Task goal: From the listing below, retype exactly the line holding "MgPbSn2Te4 (P2/m) /", the line holding "volume 23.2 Å³/atom", and the lines between them; skip everything else.

Task data:
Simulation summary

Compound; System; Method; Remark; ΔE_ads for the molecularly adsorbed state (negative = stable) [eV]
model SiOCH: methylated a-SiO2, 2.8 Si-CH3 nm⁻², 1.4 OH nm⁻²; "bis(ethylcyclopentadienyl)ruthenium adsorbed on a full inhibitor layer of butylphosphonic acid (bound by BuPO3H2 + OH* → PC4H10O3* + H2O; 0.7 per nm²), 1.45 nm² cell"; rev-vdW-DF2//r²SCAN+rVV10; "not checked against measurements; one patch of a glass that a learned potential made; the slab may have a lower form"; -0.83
--
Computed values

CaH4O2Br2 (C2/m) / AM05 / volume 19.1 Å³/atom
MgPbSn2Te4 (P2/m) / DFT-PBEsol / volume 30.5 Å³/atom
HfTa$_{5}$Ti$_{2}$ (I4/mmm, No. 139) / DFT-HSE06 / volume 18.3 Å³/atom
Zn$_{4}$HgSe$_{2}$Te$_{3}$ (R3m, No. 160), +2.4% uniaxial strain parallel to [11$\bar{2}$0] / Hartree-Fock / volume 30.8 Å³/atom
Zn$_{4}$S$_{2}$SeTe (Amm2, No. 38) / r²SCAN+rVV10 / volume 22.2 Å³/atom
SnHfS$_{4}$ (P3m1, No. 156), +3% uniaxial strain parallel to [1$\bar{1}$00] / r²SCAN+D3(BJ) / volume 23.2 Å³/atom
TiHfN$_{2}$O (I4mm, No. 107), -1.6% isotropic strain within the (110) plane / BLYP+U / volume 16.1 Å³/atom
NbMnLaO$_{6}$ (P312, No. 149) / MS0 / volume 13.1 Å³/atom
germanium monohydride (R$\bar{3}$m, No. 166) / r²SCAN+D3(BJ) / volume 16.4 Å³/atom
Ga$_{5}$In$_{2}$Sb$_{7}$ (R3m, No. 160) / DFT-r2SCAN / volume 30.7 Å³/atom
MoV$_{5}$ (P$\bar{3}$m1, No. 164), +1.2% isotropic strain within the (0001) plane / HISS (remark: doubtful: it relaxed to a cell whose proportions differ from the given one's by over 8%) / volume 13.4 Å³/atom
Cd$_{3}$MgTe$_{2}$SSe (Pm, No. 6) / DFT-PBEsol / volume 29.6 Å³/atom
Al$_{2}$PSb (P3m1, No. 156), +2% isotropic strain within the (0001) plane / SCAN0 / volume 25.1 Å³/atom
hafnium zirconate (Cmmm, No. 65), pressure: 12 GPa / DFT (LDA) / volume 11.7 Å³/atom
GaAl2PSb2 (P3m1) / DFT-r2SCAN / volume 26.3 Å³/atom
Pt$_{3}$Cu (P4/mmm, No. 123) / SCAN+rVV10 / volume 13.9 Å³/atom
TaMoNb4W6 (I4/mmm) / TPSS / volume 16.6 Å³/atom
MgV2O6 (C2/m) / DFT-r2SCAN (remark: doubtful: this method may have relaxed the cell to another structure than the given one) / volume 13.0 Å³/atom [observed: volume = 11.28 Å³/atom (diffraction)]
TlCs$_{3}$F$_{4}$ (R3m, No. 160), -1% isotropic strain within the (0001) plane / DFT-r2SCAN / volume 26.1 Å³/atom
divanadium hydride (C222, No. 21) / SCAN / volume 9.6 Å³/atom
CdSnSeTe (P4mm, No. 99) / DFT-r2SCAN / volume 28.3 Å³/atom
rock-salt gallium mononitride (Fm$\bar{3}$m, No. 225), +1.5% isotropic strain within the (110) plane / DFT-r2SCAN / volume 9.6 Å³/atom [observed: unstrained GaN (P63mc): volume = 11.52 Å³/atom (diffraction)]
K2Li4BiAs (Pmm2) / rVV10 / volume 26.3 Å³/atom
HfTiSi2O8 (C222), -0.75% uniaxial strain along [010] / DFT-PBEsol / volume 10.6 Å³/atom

Written solution:
MgPbSn2Te4 (P2/m) / DFT-PBEsol / volume 30.5 Å³/atom
HfTa$_{5}$Ti$_{2}$ (I4/mmm, No. 139) / DFT-HSE06 / volume 18.3 Å³/atom
Zn$_{4}$HgSe$_{2}$Te$_{3}$ (R3m, No. 160), +2.4% uniaxial strain parallel to [11$\bar{2}$0] / Hartree-Fock / volume 30.8 Å³/atom
Zn$_{4}$S$_{2}$SeTe (Amm2, No. 38) / r²SCAN+rVV10 / volume 22.2 Å³/atom
SnHfS$_{4}$ (P3m1, No. 156), +3% uniaxial strain parallel to [1$\bar{1}$00] / r²SCAN+D3(BJ) / volume 23.2 Å³/atom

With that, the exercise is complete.